Acording to UNICEF’s Innocenti Research Centre, Dutch children are have the highest well-being of 20 developed nations in terms of familial relationships, child poverty, health, and sexual behavior.
Though happy, the ennobled position of Dutch children engenders a certain coddling in families where decisions normally ceded to adults are left to the kids. When they finally do depart the home, the transition to the real world can be an adjustment. One teenager noted the jarring transition to adulthood from the idyllic pastures of his adolescence: “I don’t have much money as a student and to go out is expensive. Beer, for example, is very expensive in the Netherlands.”
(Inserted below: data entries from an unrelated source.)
{"formula": "Hf3Mn2Au", "sg": "#164", "xc": "an ML model of the bands' velocities (r2SCAN, with PBEsol's spin-orbit correction)", "ħω_p (r²SCAN) [eV]": 3.50}
{"formula": "Y8ReGa2", "sg": "#191", "xc": "ML-r2SCAN", "intraband plasma frequency [eV]": 1.74}
{"formula": "CaRu2Al10", "sg": "#63", "xc": "ML-r2SCAN", "intraband plasma frequency [eV]": 2.21}
{"formula": "SrAu2Ga5", "sg": "#12", "xc": "ML-r2SCAN", "intraband plasma frequency [eV]": 5.09}
{"formula": "Se6GaSn2", "sg": "#189", "xc": "ML-r2SCAN", "intraband plasma frequency [eV]": 2.01}
{"formula": "Pu2Ti2Se3S2", "sg": "Pnma", "xc": "ML-r2SCAN+rVV10", "intraband plasma frequency [eV]": 0.61}
{"formula": "V5Cu", "sg": "#65", "xc": "ML-r2SCAN", "intraband plasma frequency [eV]": 3.45}
{"formula": "Ca3Pd5", "sg": "#65", "xc": "ML-r2SCAN", "intraband plasma frequency [eV]": 3.65}
{"formula": "Na4InSnHg2", "sg": "#160", "xc": "ML-r2SCAN", "intraband plasma frequency [eV]": 3.74}
{"formula": "ScTa2Al", "sg": "#99", "xc": "ML-r2SCAN", "intraband plasma frequency [eV]": 3.67}
{"formula": "Cu2GeS3 (copper germanium sulfide)", "sg": "#44", "xc": "ML-r2SCAN", "intraband plasma frequency [eV]": 0.60}
{"formula": "Ti5Ga3", "sg": "#193", "xc": "ML-r2SCAN", "intraband plasma frequency [eV]": 1.82}
{"formula": "V3CuHg", "sg": "#12", "xc": "ML-r2SCAN", "intraband plasma frequency [eV]": 2.42}
{"formula": "Cs2La2Sb2S", "sg": "I4/mmm", "xc": "ML-r2SCAN+rVV10", "intraband plasma frequency [eV]": 0.97}
{"formula": "Nb2IrAg3", "sg": "#194", "xc": "ML-r2SCAN", "intraband plasma frequency [eV]": 4.18}
{"formula": "Y4Cr2Ni9As4", "sg": "#65", "xc": "ML-r2SCAN", "intraband plasma frequency [eV]": 1.81}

Countries that didn’t fare so well in the survey include the United States and the United Kingdom which scored a miserable 20th and 21st respectively.
The Pew Global Attitudes Survey, the granddaddy of global surveys on happiness, polled a more mature audience than the UNICEF project and got different results. In 2007, it reported American adults were at the top of the happiness pyramid, just below Canadians, with two in three reporting themselves as relatively happy with their lives. In general, as incomes decreased in countries so did happiness.
What would big thinkers include as their criteria for gauging happiness—in adults or children? Is money the best measure or are more intangible criteria the ones to weigh?